Network World, 11/20/2007


I’m writing this just before Thanksgiving, and one of the many things I’m thankful for is that the major credit-reporting agencies finally understand they were a major part of the identity-theft problem. Things are far from perfect in this area, but there has been a significant, though small, step taken in the right direction.


One of the clear and present dangers of life in the United States (and maybe elsewhere) in recent years has been the ever-increasing flood of “preapproved” credit card applications showing up in our physical mailboxes. Merely discarding them leaves you open to exploit by crooks picking through your trash. Tearing them up does not help reduce the risk.


A year or so ago one of the local TV consumer-advocate reporters ripped up a number of the preapproved forms then taped them together and filled them out with inaccurate information (incorrect postal addresses, for example). She then returned the forms. Most of the banks sent her cards. When asked about the obvious risk in granting a credit card to someone who sent in a taped together application, the banks said they were satisfied that their verification process was just fine (for another example of the same thing, click here).


I’ve tried to use the credit-industry process for opting out of these offers -- twice. The first time was about two years ago, and the second about nine months ago. I do not recall for sure, but I think I used both the Web site and the phone number (1-888-567-8688). I will not claim that these are ways for the people pushing credit cards to find more victims, but I have not seen any reduction in the number of offers. If anything, the number has gone up. I now average about one a day, six days a week. Getting five offers in the same mail delivery the other day prompted me to write this column.


At least 39 states have passed laws that require credit bureaus to offer individuals the ability to place a security freeze on their credit records that will block such preapproved offers and generally block people from getting credit cards in your name. It took a long time to get that far -- with the bureaus fighting against the idea every step of the way. But finally, even the credit bureaus began to get the message, and now the three major ones have “voluntarily” agreed to offer this ability in all states.


Naturally, they charge money to stop violating your ability to safeguard yourself, but at least everyone can now get a little protection from credit-card companies that sent more than five billion offers in 2005 and would gladly send a card in your name to the three-year-old golden retriever down the street (for more information, click here).

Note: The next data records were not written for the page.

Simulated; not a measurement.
{"formula": "C12H15ClFN", "space_group": "P2_1", "property": "effective masses", "method": {"name": "r²SCAN+rVV10 without spin–orbit coupling or phonons, as the bare bands' conductivity masses, averaged over each edge's carriers at 300 K", "program": "The DFT code and BoltzTraP2 26.3.1"}, "notes": ["A carrier's mass is the harmonic mean over directions.", "The distance to the next band is the least at one k-point, among the states within 0.1 eV of the edge.", "A density-of-states mass gives the effective density of states at 300 K, and can lie under the conductivity mass where a band isn't parabolic.", "Values are capped at 50 mₑ. A heavier mass is only rough, and the interpolation's noise can make it far too light.", "Coordinates of k are in the reciprocal axes of the conventional cell.", "The remaining notes are on the crystal's structure and ground state.", "In a crystal of molecules, the gap in r²SCAN+rVV10 was typically 35 to 45% narrower than by G₀W₀ in our tests."], "caution": "The crystal's structure or ground state is in some doubt; see the notes after the results.", "values": {"electron_mass_mₑ": 3.6, "electron_masses_by_direction_mₑ": {"along a": 2.1, "along b": 3.1, "normal to the ab plane": 24}, "electron_density_of_states_mass_mₑ": 3.4, "effective_density_of_conduction_states_at_300_K_per_cm3": 1.6e+20, "conduction_bottom_at": "zone-boundary point k = (0.5, 0, −0.5)", "distance_to_the_next_conduction_band_eV": 0.26, "hole_mass_mₑ": 5.8, "hole_masses_by_direction_mₑ": {"along a": 3.4, "along b": 4.6, "normal to the ab plane": "over 50"}, "hole_density_of_states_mass_mₑ": 5.0, "effective_density_of_valence_states_at_300_K_per_cm3": 2.8e+20, "valence_top_at": "Γ", "distance_to_the_next_valence_band_eV": 0.11}, "structure": {"cell": {"a": 7.201, "b": 7.149, "c": 11.795, "beta": 106.41}, "sites": [["C", "2a", -0.0078, 0, 0.3156], ["C", "2a", 0.0967, 0.5904, 0.805], ["C", "2a", 0.1079, 0.5277, 0.4972], ["C", "2a", 0.1526, 0.4731, 0.6153], ["C", "2a", 0.1622, 0.7905, 0.7988], ["C", "2a", 0.2376, 0.4993, 0.431], ["C", "2a", 0.2258, 0.1866, 0.1619], ["C", "2a", 0.3317, 0.3887, 0.6664], ["C", "2a", 0.3338, 0.1727, 0.0757], ["C", "2a", 0.4136, 0.4161, 0.4851], ["C", "2a", 0.4638, 0.3602, 0.6021], ["C", "2a", 0.4229, 0.1629, 0.0036], ["H", "2a", 0.0309, 0.0932, 0.544], ["H", "2a", -0.0311, 0.1156, 0.0349], ["H", "2a", 0.0456, 0.8779, 0.7462], ["H", "2a", 0.0529, 0.8641, 0.3016], ["H", "2a", 0.0825, 0.9357, 0.1179], ["H", "2a", 0.1119, 0.0857, 0.3678], ["H", "2a", 0.2196, 0.5065, 0.8551], ["H", "2a", 0.2168, 0.8513, 0.8868], ["H", "2a", 0.2056, 0.5431, 0.3395], ["H", "2a", 0.2793, 0.7927, 0.757], ["H", "2a", 0.1897, 0.3328, 0.1725], ["H", "2a", 0.3717, 0.3426, 0.7578], ["H", "2a", 0.3105, 0.1316, 0.2473], ["H", "2a", 0.3984, 0.7941, 0.3575], ["H", "2a", 0.4895, 0.6537, 0.0562], ["N", "2a", 0.0426, 0.0761, 0.1214], ["Cl", "2a", 0.2017, 0.6748, 0.1321], ["F", "2a", 0.4593, 0.8889, 0.5786]], "relaxed_in": "r²SCAN+rVV10", "starting_structure": "a measured one from the Crystallography Open Database"}, "ground_state": {"method": "r²SCAN+rVV10", "program": "dft", "energy_above_hull_meV_per_atom": 219, "magnetic_order": "none"}, "notes_on_the_results": {"notes": ["Holes, whose edge lies at Γ: 3.35 mₑ along a, 4.64 along b and 160 normal to the ab plane, with a harmonic mean of 5.77. Their density-of-states mass, with all bands and valleys, is 5.03 mₑ. At the edge's own wavevector, the next band lies 0.29 eV lower. Among the states within 0.1 eV of the edge, that vertical distance falls to about 0.11 eV.", "The remaining notes are on the crystal's structure and ground state.", "The crystal's relaxation moved far from the starting structure.", "Its volume ends 8% smaller than in the measured structure from which it began. The calculation leaves out thermal and zero-point expansion."], "on_the_method": {"known_error": "We have no test on crystals of molecules or on bands as narrow as its electrons' and holes', whose masses depend strongly on the functional, and whose real carriers often hop as small polarons."}}, "run_times": {"this_property": ["r²SCAN+rVV10 single point with band energies, 5 runs (60 atoms, 24 k-points): from 18 s (bands at 32 k-points) to 1.7 min (bands at 320 k-points) on 16 vCPUs, summing to 4.1 min.", "BoltzTraP2, band interpolation and Boltzmann transport (60 atoms, 4 bands, 386 irreducible k-points): 4 s on 4 vCPUs (AMD EPYC).", "Together these used 66 vCPU-minutes."]}}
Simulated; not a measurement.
{"title": "Diffusion of Au through TiSi₂, as an interstitial", "series": ["Au in silicides, between the sites", "Guests in TiSi₂, between the sites"], "method": "Plane-wave PAW DFT in our DFT code, in a neutral periodic cell of the ideal crystal, of fixed size, at 0 K, with no zero-point energy or spin–orbit coupling. The learned potential PET-OMat-S 1.0 proposed starting structures, and gives none of the values. r²SCAN relaxed them with quicker settings: a 2×2×2 k-mesh, a smearing of 0.2 eV, coarser grids, larger cores for a host's late metals, and plane waves that fade out around 390 eV. r²SCAN's energies are single points at those structures, on a 6×6×5 mesh (interpolated from a coarser one) with that cutoff at 450 eV and a search for lower electronic and magnetic states, and are extrapolated from a smearing of 0.1 eV to none. PBEsol, RPBE and optB86b-vdW gave single points on the coarse mesh, with spin only where r²SCAN has moments and with those structures stretched to each one's own lattice, and take r²SCAN's correction for the mesh.", "search": "Since a low form had been set aside, a wider search let a displaced atom go about 5.9 Å from the guest, in place of 4.7. That one isn't kept. In the one that is, the potential found 19 forms and tried 88 paths between them. Over all the searches, r²SCAN made 44 relaxations, screened the saddles that could matter by single points, and made 29 climbing-image elastic bands, from bent starts. No saddle's vibrations were calculated. The search lets the guest push out a host atom that stays near, but adds no other defect to the ideal crystal. This is diffusion through the perfect lattice, while in a real film grain boundaries are often much faster.", "definitions": "The migration barrier is the highest saddle of the lowest path found on which the guest can travel without end, over the defect's lowest form. The highest saddle over the guest's own element is the solution energy plus the barrier. The guest comes from face-centred cubic Au. A relaxation volume is by how much the defect would swell a free crystal, and directions are on the conventional cell's three axes.", "known_errors": "Interstitials' barriers in compounds haven't been checked against measurements. In tests, a final mesh 1.6 times as dense moved 9 barriers by 0.01 eV on average (0.4% of their size, and 0.03 eV at most), and 21 vacancies' formation energies by 0.03 eV on average (1.4% of their size, and 0.13 eV at most). Cells of twice the size moved 14 barriers by 0.09 eV on average (3.0% of their size, and 0.39 eV at most), and 12 vacancies' formation energies by 0.07 eV on average (2.3% of their size, and 0.29 eV at most). VASP in our DFT code's place moved 7 barriers by 0.01 eV on average (0.3% of their size, and 0.02 eV at most), and 4 vacancies' formation energies by 0.01 eV on average (0.3% of their size, and 0.02 eV at most). The search can miss a lower path or form. Of 53 routes that a test searched again, twice as hard and with other potentials, 4 ended with a saddle or a resting form over 0.1 eV lower, and 2 with one that much higher, by up to 23% of the barrier.", "host": {"name": "TiSi₂", "structure": "the C54 phase", "space_group": "Fddd (70)", "r²SCAN lattice constants, Å": [4.779, 8.227, 8.523], "r²SCAN bulk modulus, GPa": 151, "supercell": "96 sites, at least 11.85 Å from their images", "formation energy, eV per atom": {"r²SCAN": -0.53, "PBEsol": -0.67, "RPBE": -0.52, "optB86b-vdW": -0.55}, "r²SCAN mean Bader charges, e": {"Ti": 1.25, "Si": -0.62}, "r²SCAN chemical potentials, in eV from the pure elements'": {"Ti-rich": {"Ti": 0.0, "Si": -0.79}, "Si-rich": {"Ti": -1.59, "Si": 0.0}}}, "values": {"migration barrier, eV": {"r²SCAN": 0.99, "PBEsol": 0.87, "RPBE": 0.83, "optB86b-vdW": 0.87}, "solution energy, eV": {"r²SCAN": 3.21, "PBEsol": 3.41, "RPBE": 3.23, "optB86b-vdW": 3.22}, "highest saddle over the guest's own element, eV": {"r²SCAN": 4.2, "PBEsol": 4.28, "RPBE": 4.06, "optB86b-vdW": 4.09}, "directions": "That barrier is for travel along [1 1 0] or any equivalent.", "migration barrier in all three dimensions, eV": {"r²SCAN": 1.06, "PBEsol": 0.96, "RPBE": 0.92, "optB86b-vdW": 0.95}, "agreement": "r²SCAN, PBEsol, RPBE and optB86b-vdW put the migration barrier from 0.83 to 0.99 eV, a spread of 16% of r²SCAN's value."}, "rates": {"about": "Each is log₁₀ of a rate in s⁻¹, as ν exp(−E/kT) with that functional's energy. ν is 2 THz, the frequency in a sine-shaped well of the limiting hop's r²SCAN height, length and mass. That leaves out the entropy and the number of equivalent hops, which can add two or more decades, and an error of 0.1 eV is 0.75 decades at 400 °C.", "one interstitial's passages over the highest saddle": {"100 °C": {"r²SCAN": -1.1, "PBEsol": 0.5, "RPBE": 1.0, "optB86b-vdW": 0.6}, "400 °C": {"r²SCAN": 4.9, "PBEsol": 5.8, "RPBE": 6.1, "optB86b-vdW": 5.8}, "800 °C": {"r²SCAN": 7.6, "PBEsol": 8.2, "RPBE": 8.4, "optB86b-vdW": 8.2}}}, "the lowest form, in r²SCAN": {"form": "The guest lies off the sites, 1.56 Å from the nearest. Empty or shared sites: Si (1.6 Å from the guest), Si (1.6 Å from the guest). An atom of Si (2.3 Å from the guest) lies off the sites, 2.26 Å from an atom of Si. An atom of Si (2.3 Å from the guest) lies off the sites, 2.26 Å from an atom of Si.", "guest's nearest atoms' distances, Å": {"Si": [2.28, 2.28, 2.33, 2.33], "Ti": [2.66, 2.66, 2.83, 2.83, 2.89]}, "guest's Bader charge, e": -2.37, "guest's Bader volume, Å³": 22.8, "guest's moment, μB": 0.0, "relaxation volume, Å³": 29.4, "atoms around the guest (x y z from it, Å)": "Si -1.92 -0.37 1.18; Si 1.92 0.38 1.18; Si 0.18 -1.65 -1.64; Si -0.18 1.65 -1.64; Ti -1.29 2.22 0.71; Ti 1.29 -2.22 0.71; Ti -2.43 0.02 -1.44; Ti 2.43 -0.02 -1.44; Ti 0.00 0.00 2.89"}, "the highest saddle, in r²SCAN": {"on a hop in which": "the guest moves 2.49 Å", "guest's nearest atoms' distances, Å": {"Si": [2.29, 2.34, 2.39, 2.64], "Ti": [2.56, 2.73, 2.75]}, "guest's moment, μB": 0.0, "relaxation volume, Å³": 28.1, "atoms around the guest (x y z from it, Å)": "Si -1.27 1.60 1.04; Si -0.04 -2.29 0.50; Si 1.33 0.16 -1.98; Ti 2.46 -0.61 0.35; Si -1.36 -1.27 -1.87; Ti -2.63 -0.61 0.37; Ti -1.35 1.56 -1.81; Si 1.10 -1.25 2.50; Si -1.45 -0.08 2.66; Ti 1.05 1.47 2.44; Si 2.28 2.20 0.32; Ti 1.08 -2.56 -1.77"}, "path": {"about": "Energies here are r²SCAN's with the quicker settings, over form A, which is the lowest with the final ones. These hops can be repeated without end, and each round advances the guest by 2.38 Å along [1 1 0] on average.", "forms": {"A": {"energy, eV": 0.0, "form": "The guest lies off the sites, 1.56 Å from the nearest. Empty or shared sites: Si (1.6 Å from the guest), Si (1.6 Å from the guest). An atom of Si (2.3 Å from the guest) lies off the sites, 2.26 Å from an atom of Si. An atom of Si (2.3 Å from the guest) lies off the sites, 2.26 Å from an atom of Si."}}, "hops": [{"from": "A", "to": "A", "in which": "the guest moves 2.49 Å", "top, eV": 0.99}]}, "run_times": ["r²SCAN relaxation of the perfect supercell, in our DFT code (96 atoms): 31 s on 16 vCPUs (AMD EPYC).", "r²SCAN single points at the full cutoff, on the fine mesh with a search for lower electronic states, and on the coarse mesh, in our DFT code, 4 runs (96 to 97 atoms): 315 to 1,167 s each on 16 vCPUs (AMD EPYC, Intel Xeon).", "single points in PBEsol, RPBE, optB86b-vdW, in our DFT code, 2 runs (96 to 97 atoms): 58 to 313 s each on 8 vCPUs (AMD EPYC).", "relaxations of a reference crystal or molecule in each functional, in our DFT code, 8 runs (1 to 8 atoms): 6 to 98 s each on 8 vCPUs (AMD EPYC, Intel Xeon).", "a search for forms and paths with the learned potential PET-OMat-S 1.0, which only proposes structures, 2 runs (97 atoms): 920 to 1,856 s each on 8 vCPUs (AMD EPYC).", "a stretch of the search for the lowest path, which is many r²SCAN relaxations and elastic bands, in our DFT code, 6 runs (97 atoms): 2,189 to 2,983 s each on 16 vCPUs (Intel Xeon)."]}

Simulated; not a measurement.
{"formula": "PrPd2Al", "space_group": "Pnma", "property": "optical response and colour of a metal", "method": {"name": "r²SCAN", "program": "our DFT code", "known_error": "In our tests on 21 metals, its reflectance near 633 nm missed the measured one by 4 percentage points in the median, but by 19 to 28 in copper, TiN and AuAl₂, and in an earlier test by 38 in VN."}, "notes": ["The spectrum is that of independent particles, without local fields or spin–orbit coupling. The free electrons' damping isn't calculated, but taken as 0.1 eV. The transitions between bands are smeared by 0.1 eV, and their lifetimes, which would smooth peaks and dips, are left out.", "A reflectance is a flat surface's at normal incidence, and the colour is that of its mirror reflection in daylight. They and ε are means over polarisations. The film is free-standing and has that mean ε, and the sunlight is AM1.5G. The sphere is far smaller than the wavelength, and a value for a range is a mean over photon energy.", "The 4f electrons of Pr are held in the core, so every transition from or to them is missing.", "The lowest plasmon is taken as the first energy at which ε₁ rises through zero with an ε₂ under 2, or under 5 if that zero is sharp. The strongest peak of energy loss can lie far higher. Over 8 eV ε₁ often grazes zero, so the plasmon can be many eV wide, and another zero could have counted. Its energy hasn't been tested against measurement.", "The remaining notes are on the crystal's structure and ground state.", "Pr is calculated as trivalent, with its 4f electrons held in the core, so their moment and levels are left out. Its PAW file is pslibrary's, regenerated with an added f projector that was set by agreement with VASP."], "structure": {"cell": {"a": 7.552, "b": 7.027, "c": 5.908}, "sites": [["Pr", "4c", 0.0328, 0.25, 0.1546], ["Pd", "8d", 0.1751, 0.0534, 0.5879], ["Al", "4c", 0.3796, 0.25, 0.8451]], "relaxed_in": "r²SCAN", "starting_structure": "a calculated one from the Materials Project"}, "values": {"unscreened_plasma_energy_of_free_electrons_eV": 2.93, "least_unscreened_plasma_energy_over_polarisations_eV": 2.81, "polarisation_of_plasmon_and_onset": "along b", "lowest_plasmon_eV": 12.26, "interband_onset_eV": null, "reflectance_percent": {"450 nm": 52, "550 nm": 54, "633 nm": 56, "650 nm": 57}, "permittivity_at_633_nm": {"ε1": -2.9, "ε2": 19}, "interband_ε2": {"0.5 eV": 75, "0.75 eV": 46, "1 eV": 35, "1.25 eV": 25, "1.5 eV": 26, "2 eV": 19, "3 eV": 12, "5 eV": 6.0}, "plasmonic_quality_−ε1/ε2_at_633_nm": 0.15, "colour_CIELAB": {"L*": 79, "a*": 0, "b*": 3, "C*": 3}, "sunlight_absorbed_by_an_opaque_piece_percent": 41, "daylight_through_a_10_nm_film_percent": 25, "width_of_hyperbolic_range_eV": 0.0, "absorption_of_a_small_sphere_in_water_um2_per_um3": {"400 to 700 nm": 17, "700 to 1350 nm": 5.5}, "mean_interband_ε2_from_800_to_2500_nm": 38}, "ground_state": {"method": "r²SCAN", "program": "our DFT code", "energy_above_hull_meV_per_atom": 0, "magnetic_order_without_4f_moments": "none"}, "notes_on_the_results": {"notes": ["The free electrons' plasma energy is 2.93 eV (2.8 along a, 3.2 along b and 2.8 along c). The plasmon is given for light polarised along b, where the crystal conducts best. That polarisation's ε₁ first rises through zero at 1.81 eV, but with an ε₂ of 14 that is too damped to count as a plasmon. The lowest zero that is sharp, or has little loss, is the plasmon at 12.26 eV.", "For light polarised along b, the ε₂ of the transitions between bands is already over 1 at 0.3 eV, the lowest energy that is looked at, so no onset is given. A clear window, in which it stays under 1 just above the plasmon, is looked for only where the plasmon lies under 5 eV.", "At 633 nm, by axis, ε is −9.9 + 18i along a, 2.3 + 14i along b and −1.2 + 26i along c. Depending on the polarisation, it reflects 65% along a, 45% along b and 59% along c, a contrast of 20 points.", "The absorption of a small sphere of it in water has no strong, clear peak between 0.5 and 5 eV, but rises to 78 μm² per μm³ by 5 eV. The sphere's plasmon needs ε₁ near −3.5 and a small ε₂.", "From 1.09 eV to 2.40 eV, ε₁ is negative for one polarisation and positive for another, and that is the widest of several such stretches. But to count as hyperbolic it has to be larger in size than ε₂ in both, and no such range is 0.05 eV wide. Within that stretch it comes nearest at 1.36 eV, where ε is 2.5 + 33i along a, −7.9 + 20i along b and 6.1 + 25i along c."]}, "run_times": {"this_property": ["Our DFT code, r²SCAN single point with independent-particle optics (16 atoms, 200 k-points, 151 empty bands): 32 min on 16 vCPUs (AMD EPYC)."]}}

I may have to wait until Feb 3, 2008, for the Massachusetts law to take effect -- I’m checking that out now. But if that is the case, the credit bureaus will receive letters from me on Feb. 4 (the 3rd is a Sunday) exercising my right to not have them risk my financial future in order to get richer.


Disclaimer: Harvard, as a nonperson, faces different threats and has not commented on this topic, so the above is my own expression of limited thankfulness.